More happily, John spent hours in the company of his grandfather ‘Old Inverneill’, a traditional Highland patriach from whom John learned to cherish the special relationship that could exist between a benevolent and visionary landowner and the people who worked his land.
He was an unusual child: insecure, lonely, painfully shy.
His conventional upper-class education at Rugby and Oxford did little to increase his confidence. Expecting to take over the family estate, he studied Rural Economy, but his real love was Gaelic.
Soon he began to research his first book, Highland Songs Of The Forty-Five, in which he set out a passionate argument for the preservation of Gaelic culture. Shattered by his father’s decision to sell the estate, in 1933 John set off for a holiday on the Isle of Barra – a decision that would change the course of his life.
On Barra, John met two men who became father figures to him, a Gaelic speaker known as the Coddy, and the novelist Compton Mackenzie, author of Whisky Galore.
When the Island of Canna came up for sale in 1938, Mackenzie initially proposed to John that they buy it together. In the end, John impulsively made the purchase alone.
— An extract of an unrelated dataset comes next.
DFT results

1. rhombohedral InScN2 [R-3m, no. 166], at a pressure of 8 GPa: MACE-MPA-0 (machine-learned potential) average volume per atom 11.6 Å3/atom
2. trigonal ZnPbMgS3 [P3m1, no. 156]: PBEsol average volume per atom 19.4 Å3/atom
3. rhombohedral AlCuSSe [R3m, no. 160], -2.25% isotropic strain within the (11-20) plane: PBE average volume per atom 20.3 Å3/atom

And then had to break the news to his wife.
Some wives might not be thrilled to learn that their husband had just spent a hefty sum that he couldn’t afford on a remote Hebridean island. But Margaret Campbell was an exceptional woman.
American by birth (though of Scottish origins), a talented musician, and almost as shy as John, Margaret had fallen in love with the Hebrides and their folklore during a student visit to South Uist.
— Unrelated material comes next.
Simulation summary

compound	symmetry	case	method	result
MnFeO(BO₃)	Pnma	(210) facet, 3 O termination above O, from the bulk band edges	r2SCAN+U	E_vac − E_CBM 4.27 eV
CrO₂ (chromium dioxide)	Pnma	(100) facet, O termination above Cr	DFT-r2SCAN	O surface-atom displacement along the outward normal, referenced to the slab center 0.04 Å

After a ‘slow, cool’ courtship, John proposed and they moved to Canna, to live in a house with wooden baths, no electricity, and a vast collection of stuffed animals, all of which were so moth-eaten that they had to be burned.
The idyllic vision of island life is invariably an illusion, and so it was with the Campbells. John’s shy, prickly and fragile nature meant that he found dealing with people difficult, and the emotional and financial strain of supporting the island community led to a severe nervous collapse.
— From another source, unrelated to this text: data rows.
First-principles data

With HSE06 on r2SCAN+rVV10 geometries, we obtain for monoclinic P21/c ZrO2 co-doped with Y (12.5%) and Mo (6.25%) on the cation sublattice (stress-free, one quasi-random Zr26Y4Mo2O64 cell) (remark: not checked against measurements) a HOMO energy relative to the polar Pca2_1 phase, anion-aligned of 0.01 eV and a CBM relative to the polar Pca21 phase's CBM, anion-aligned of -0.02 eV.

With ωB97X-D3(BJ), we obtain for the gas-phase oxidative addition Ru(CH2CHCH2)2 + H2 → RuH2(CH2CHCH2)2 a ΔS of reaction at 1 bar and 298 K of -130.8 J/(mol K) and a zero-point energy correction to the reaction enthalpy of 22.4 kJ mol⁻¹.

With DFT-r2SCAN, we obtain for a complex of F on the C site and a Si monovacancy (F_C–V_Si) in 4H-carborundum (No. 186) (4H polytype, charge -1, on the Si site with 4 C at 1.88 to 1.89 Å and the C site with 4 Si at 1.88 to 1.90 Å, atom: C with 3 Si at 1.77 to 1.79 Å, 2.0 Å from the defect) a C Bader charge q (ground state) of -2.64 e and a shift in the QTAIM atomic charge of C from its value in the defect-free crystal of 0.09 e.

With DFT (LDA), we obtain for rocksalt-structured Al0.83Sc0.17N with substitutional Gd at a cation fraction of 16.7% (stress-free, one quasi-random Al32Sc8Gd8N48 cell) (remark: not checked against measurements) an a-axis lattice parameter of 4.294 angstrom.

With rev-vdW-DF2, we obtain for SiH2F(ads) on Si-terminated TiSi2(111), C54 phase (remark: this method missed its lab check) a ΔE_f (vs. HF(g), SiH4(g), H2(g)) of -1.54 eV.

Calculations on orthorhombic scandium monogermanide (ScGe) (No. 63) with RPBE + Boltzmann transport (remark: the same calculation in r2SCAN missed its lab check) yield an a-axis electron mean free path at 295 K, ρλ/ρ_ph of 7.64 nm, a λ_b at 295 K, electron mean free path from (ρλ)_b/ρ_ph,b of 8.44 nm, an electron mean free path λ along c at 295 K, from the ρλ product and the phonon-limited resistivity of 6.40 nm, a λ_e along a (current-weighted, T = 295 K) of 7.84 nm, an electron mean free path along [010], weighted by contribution to the current, at 295 K of 8.64 nm and a current-weighted electron MFP along c at 295 K of 7.03 nm.

With optB88-vdW//r2SCAN+rVV10, we obtain for the reaction [CHO2]* + Ru(tmm)(CO)3 → [CHO2]Ru(tmm)(CO)2* + CO (Ru(tmm)(CO)3 = tricarbonyl(trimethylenemethane)ruthenium) at a full inhibitor layer of HCOOH (bound by HCOOH + NH2* → CHO2* + NH3; 4.3 per nm²), less one molecule per cell, on amorphous Si3N4 with 4.3 NH2 and 4.3 NH per nm² (1.16 nm² cell) (remark: not checked against measurements; its edge-sharing tetrahedra may be unusually reactive; one patch of a glass that a learned potential made; the slab has a lower form) a ΔE‡ relative to the separated reactants of 0.78 eV, an energy barrier with respect to the adsorbed state of 1.57 eV, a reaction energy before product desorption, relative to the separated reactants of 0.28 eV and an overall energy change of reaction from isolated reactants to isolated products of 0.57 eV.

Calculations on the gas-phase dissociation AlMe3(NCMe)⁺ → AlMe2(NCMe) + CH3⁺ (NCMe: acetonitrile) with ωB97M-V//ωB97X-D3(BJ) (remark: not checked against measurements) yield a ΔE_diss(0 K) of 5.27 eV.

With rev-vdW-DF2, we obtain for the surface reaction CoH(PF2)(PF3)2_ads → CoH(PF3)2_ads + PF2_ads at the Al/Co-terminated (110) surface of CoAl (remark: this method missed its lab check; the program warned about an electronic state) a forward barrier E_a,fwd, referenced to the adsorbed reactant of 0.68 eV.

With RPBE on r2SCAN+rVV10 geometries, we obtain for a single Zn atom on free-standing graphene with a double vacancy in its 555-777 reconstruction (remark: not checked against measurements) an E_b for penetration through the sheet, from the landing site of 5.69 eV.

Calculations on O_i in a-In-Zn-O (In:Zn = 1:1) (at a site where it rests at charge 0 as a peroxide ion, with O bonded to Zn at 2.04 Å, In at 2.21 Å, Zn at 2.27 Å, and O bonded to Zn at 2.07 Å, In at 2.17 Å, Zn at 2.28 Å) with HSE06 (relaxed in HSE06) (remark: a learned potential made the glass; not checked against measurements, and a related check on crystals missed; one site in one model) yield an effective correlation energy U_eff of -0.40 eV.

With DFT-r2SCAN, we obtain for a Ga atom (bonded to 4 O; 3.24 Å from the defect) at an O vacancy (charge +2; the missing O was bonded to 2 Ga and 1 Zn; nearest metals Zn at 2.2 Å, Ga at 2.3 Å, Ga at 2.3 Å, Ga at 3.0 Å and Ga at 3.2 Å) in non-crystalline In–Ga–Zn oxide with [In]:[Ga]:[Zn] = 1:2:1 (remark: such values missed their lab check; a learned potential made the glass) a gallium-71 quadrupolar coupling C_Q of 8.9 MHz and a η (EFG) of 0.50.

Calculations on the gas-phase dissociative electron attachment e⁻ + AlMe(OMe)2 → AlMe(OMe)⁻ + OCH3 with CCSD(T)//ωB97X-D3(BJ) (remark: not checked against measurements) yield a 0 K thermochemical limit for the reaction of 3.84 eV.

Calculations on the reaction Al-O + HBr → Al-Br + H-O of one molecule with one Al-O bond in amorphous Al2O3 (at one 1.88 Å bond picked for a low transition state, with the attacked Al bonded to 5 O, and the leaving O to 3 Al at angles of 94° and 131° to the bond) with rev-vdW-DF2 on r2SCAN+rVV10 geometries (remark: the same calculation in r2SCAN+rVV10 missed its lab check on reaction energies; a learned potential made the glass; other bonds change too; the search is unsure in glasses with a metal; the molecule falls apart with no barrier; the attacked bond doesn't fully break) yield an energy of the product minus that of the free molecule plus the empty glass of 0.15 eV.

With HSE06 on r2SCAN geometries, we obtain for an In atom (bonded to 6 O at 2.10 to 2.51 Å) in indium gallium oxide (amorphous, 3 In per 1 Ga) (defect-free, quenched sample 4) (remark: such values missed their lab check, which had only other elements; a learned potential made the glass; the sign means little, as η is near 1) an indium-115 quadrupolar coupling C_Q of -172 MHz.

With rev-vdW-DF2, we obtain for the reaction cyclo[C(C(C)(CH2))CHCC(C)CHCH]* → CH2C(C)C(CHC)CHCHCC* on Ru(10-11) (remark: not checked against measurements) a reaction energy at infinite separation of the adsorbed species of -0.21 eV.

With B2GP-PLYP-D3(BJ)//ωB97X-D3(BJ), we obtain for gaseous ZrClI (name: chloroiodozirconium) (remark: not checked against measurements; a ground state's spin is unsure) an adiabatic electron affinity (AEA) of 1.53 eV.

With scalar-relativistic r2SCAN, we obtain for an isolated N⁰–P⁰ atom pair (lowest electronic state found) an energy of the highest occupied orbital at an internuclear distance of 0.1 Å of -2.71 eV, an energy of the highest occupied orbital at an internuclear distance of 0.125 Å of -1.10 eV, an energy of the highest occupied orbital at an internuclear distance of 0.15 Å of -1.37 eV, an energy of the highest occupied orbital at an internuclear distance of 0.2 Å of -3.04 eV, an energy of the highest occupied orbital at an internuclear distance of 0.25 Å of -4.42 eV and an energy of the highest occupied orbital at an internuclear distance of 0.3 Å of -4.74 eV.

With r2SCAN + T-matrix and Boltzmann transport, we obtain for O on the P site (O_P) in indium monophosphide (InP) (neutral, 1 unpaired electron) (remark: this method missed its lab check; leaves out scattering by the defect's spin or reorientation) a lattice heat conductivity for 1 × 10¹⁷ defects per cubic centimetre at room temperature of 64.2 W/(m K), a κ_L at room temperature with 1 × 10¹⁸ defects/cm³ of 63.7 W/(m K), a lattice thermal conductivity (LTC) with 1 × 10^19 defects/cm^3 at room temperature of 59.9 W/(m K), a lattice thermal conductivity at room temperature for a defect concentration of 1 × 10²⁰ cm⁻³ of 41.9 W/(m K) and a κ_lat(300 K) at a defect concentration of 1×10²¹ cm⁻³ of 20.0 W/(m K).

Calculations on the formation of the NH3⁺/Fe(CO)4⁻ ion pair in electron collisions with free Fe(CO)4(NH3) molecules with r2SCAN-D4//ωB97X-D3(BJ) (remark: not checked against measurements; the double hybrid and the other functionals disagree) yield a 0 K thermochemical limit for the reaction of 8.49 eV.

With LAK on r2SCAN geometries, we obtain for an O atom (bonded to 3 In and 1 Zn; 3.14 Å from the defect) at interstitial H (charge -1; as a hydroxyl; nearest metals In at 2.6 Å, Zn at 2.7 Å, In at 2.7 Å, In at 2.7 Å and Zn at 2.8 Å) in indium zinc oxide (amorphous, 2 In per 1 Zn) (remark: such values missed their lab check; a learned potential made the glass; it may ionize in a larger cell; metals trap two of the electrons, and in HSE06 such forms are almost never as stable as charge +1) a NQCC C_Q for ¹⁷O of -1.63 MHz.

With DFT-HSE06, we obtain for a complex of N on the O site and a H interstitial defect (N_O–H_i) in sinoite (disilicon dinitride oxide) (charge -1, spin 1/2, about Cs symmetry, nucleus: Si with 1 O at 1.63 Å and 3 N at 1.71 to 1.73 Å, 3.02 Å from the atom with the most spin, mean of 2 alike) (remark: this charge is never the stable one; the isotropic part lacks core polarization) a ²⁹Si Fermi contact term of -52.3 MHz and a ²⁹Si dipolar hyperfine coupling T (A∥ = a_iso + 2T) of -2.28 MHz.

With DFT (LDA), we obtain for TiO2 (rutile phase, 8-f.u. supercell, 2 Ti replaced with Hf) (one quasi-random cell, stress-free, space group P1, the ideal rutile cell's axes a ≤ b, single domain at 0 K and fixed strain) (remark: the same calculation in r2SCAN+rVV10 missed its lab check; the cell is polar, so this may be a frozen ferroelectric's response; undoped rutile TiO2 comes out much too soft) an effective dielectric constant along the c axis over a ±1 MV/cm field range of 105, an induced polarization P_ind at E = 1 MV/cm (along c, stiffer polarity) of 8.84 μC/cm2, a stored energy density at 1 MV/cm along c (stiffer field polarity) of 4.39 J/cm³, an induced polarization P_ind at E = 1 MV/cm (along c, softer polarity) of 9.53 μC/cm2 and an energy storage density at 1 MV/cm in the softer direction along the c axis of 4.85 J/cm³.

Calculations on a Si dangling bond (backed by two Si and one Ge, a model of the Pb1 centre) near the interface of SiO2 on Si0.5Ge0.5(001) pseudomorphic to Si (1.0 Å into the Si0.5Ge0.5 from interface 1, total charge +1, reaction: Si-H + H in a bond of the channel → bare Si + H2) with HISS + transition-state theory with a kT/h prefactor (remark: one path at one site in one model; the reactants have a lower arrangement; the same calculation in HSE06 missed its lab check) yield a log10 of the forward rate constant (s⁻¹) from the ZPE-corrected barrier at 125 °C of 3.8 and a log10 of the forward rate constant (s⁻¹) from the ZPE-corrected barrier at 400 °C of 7.8.

With HSE06 on r2SCAN geometries, we obtain for an O atom (bonded to 4 In; 3.77 Å from the defect) at interstitial H (charge +1; as a hydroxyl; nearest metals Zn at 2.4 Å, Ga at 2.5 Å, In at 2.6 Å, In at 2.7 Å and In at 2.7 Å) in non-crystalline In–Ga–Zn oxide with [In]:[Ga]:[Zn] = 2:1:1 (remark: such values missed their lab check; a learned potential made the glass) a NQCC C_Q for ¹⁷O of -2.70 MHz.

Calculations on the gas-phase dissociative electron attachment e⁻ + SbCl2(NMe2) → SbCl(NMe2)⁻ + Cl with CCSD(T)//ωB97X-D3(BJ) (remark: not checked against measurements) yield a 0 K thermochemical limit for the reaction of 1.91 eV.

Calculations on gaseous Nb(OMe)⁺ (quartet, cation of: methoxoniobium) with ωB97X-D3(BJ) yield a ZPVE of 1.136 eV, a min. harmonic vib. freq. of 165 cm^-1 and a highest vibrational frequency in the harmonic approximation of 3200 cm^-1.

Calculations on the combined attack of HF and H3O⁺ on SiF3–OB(OH)2 with Si–O bond rupture in water (molecular model of borosilicate glass) (3 further explicit waters, etchant at 1 mol/L, its parts already together, an alternative to the lowest path found, associative path) with PBE0-D3(BJ)/SMD//B3LYP-D4 (remark: this method missed its lab check) yield an overall free-energy barrier ΔG‡ (25 °C, largest climb from the reactants or any earlier minimum) of 50.7 kJ mol⁻¹.

Calculations on polar orthorhombic (Pca21) ZrO2 with Sc on 6.25% of the cation sites and compensating vacancies on 1.56% of the O sites ((111) film at -2% biaxial strain, one quasi-random Zr30Sc2O63 cell, uniform polarization reversal with the polar and spacer layers swapping roles) with HSE06 on r2SCAN+rVV10 geometries yield a calculated energy band gap (at the transition state) of 5.24 eV.

Calculations on the reaction CH3* + H* → CH4(g) (recombinative desorption) at two bonded surface atoms (Sc-CH3 and N-H) on otherwise unpassivated GaN(10-10) surface (1.32 nm² cell) with transition-state theory on ωB97M-V//r2SCAN+rVV10 (remark: r2SCAN+rVV10 missed its lab check on barriers) yield a lg(k/s⁻¹) at 700 °C of 6.1, a lg(k/s⁻¹) at 900 °C of 7.2 and a lg(k/s⁻¹) at 1100 °C of 7.9.

Calculations on the reaction O-H* + MoO2Cl2 → O-MoO2Cl* + HCl at a full inhibitor layer of pivalic acid (bound by tBuCOOH + OH* → C5H9O2* + H2O; 2.8 per nm²) on amorphous SiO2 surface bearing 4.1 OH groups per nm² (1.45 nm² cell) with ωB97M-V//r2SCAN+rVV10 (remark: not checked against measurements; one patch of a glass that a learned potential made; the slab has a lower form) yield a ΔE‡ relative to the separated reactants of 0.02 eV, an energy barrier with respect to the adsorbed state of 0.72 eV, a reaction energy before product desorption, relative to the separated reactants of -0.26 eV and an overall energy change of reaction from isolated reactants to isolated products of -0.31 eV.

Calculations on an adlayer of CHC on Si-terminated NiSi2(111) (1.15 nm² cell) with rev-vdW-DF2 (remark: the surface itself rearranges) yield a work function of the adsorbate-covered surface at 6.1 per nm² of 4.13 eV, a mean Bader charge per adsorbate at 6.1 per nm² of -2.01 e, a work function of the adsorbate-covered surface at 7.8 per nm² of 3.95 eV, a mean Bader charge per adsorbate at 7.8 per nm² of -2.07 e, a work function of the adsorbate-covered surface at 8.7 per nm² of 3.82 eV and a mean Bader charge per adsorbate at 8.7 per nm² of -2.11 e.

An extra sadness was that he and Margaret never had the ‘curly-haired boy’ they longed for, and as they grew old, the lack of an heir to take on the island led them to decide to pass Canna to the National Trust for Scotland.
John’s biographer, Ray Perman, was a friend of the Campbells for 20 years. His affection for them both is evident in his book. As a former business journalist, he gives an eloquent account of the financial and emotional cost of landowning.
But missing from his portrait is a sense of psychological insight, not to mention that essential element of good biography – gossip. Even from this rather sparse account it is clear that John’s distant relations with his parents must have formed his character, but Perman doesn’t venture beyond the bare facts.
Still more tantalising is his silence on the subject of the Campbells’ friendships. Perman notes that the visitor’s book at Canna House contained the signatures of the poet Kathleen Raine, the artists Helen Binyon and Gilbert Spencer, brother of Stanley, the cellist Vivien Mackie, the engraver Reynolds Stone and the Scottish poet Helen Cruickshank – a vibrant social and cultural circle of which Perman tells his readers next to nothing.
True as his book is to John Campbell’s passion for his island and its fragile, precious traditions, a little less finance and a little more fun might have made a more rounded portrait of a fascinating, difficult man.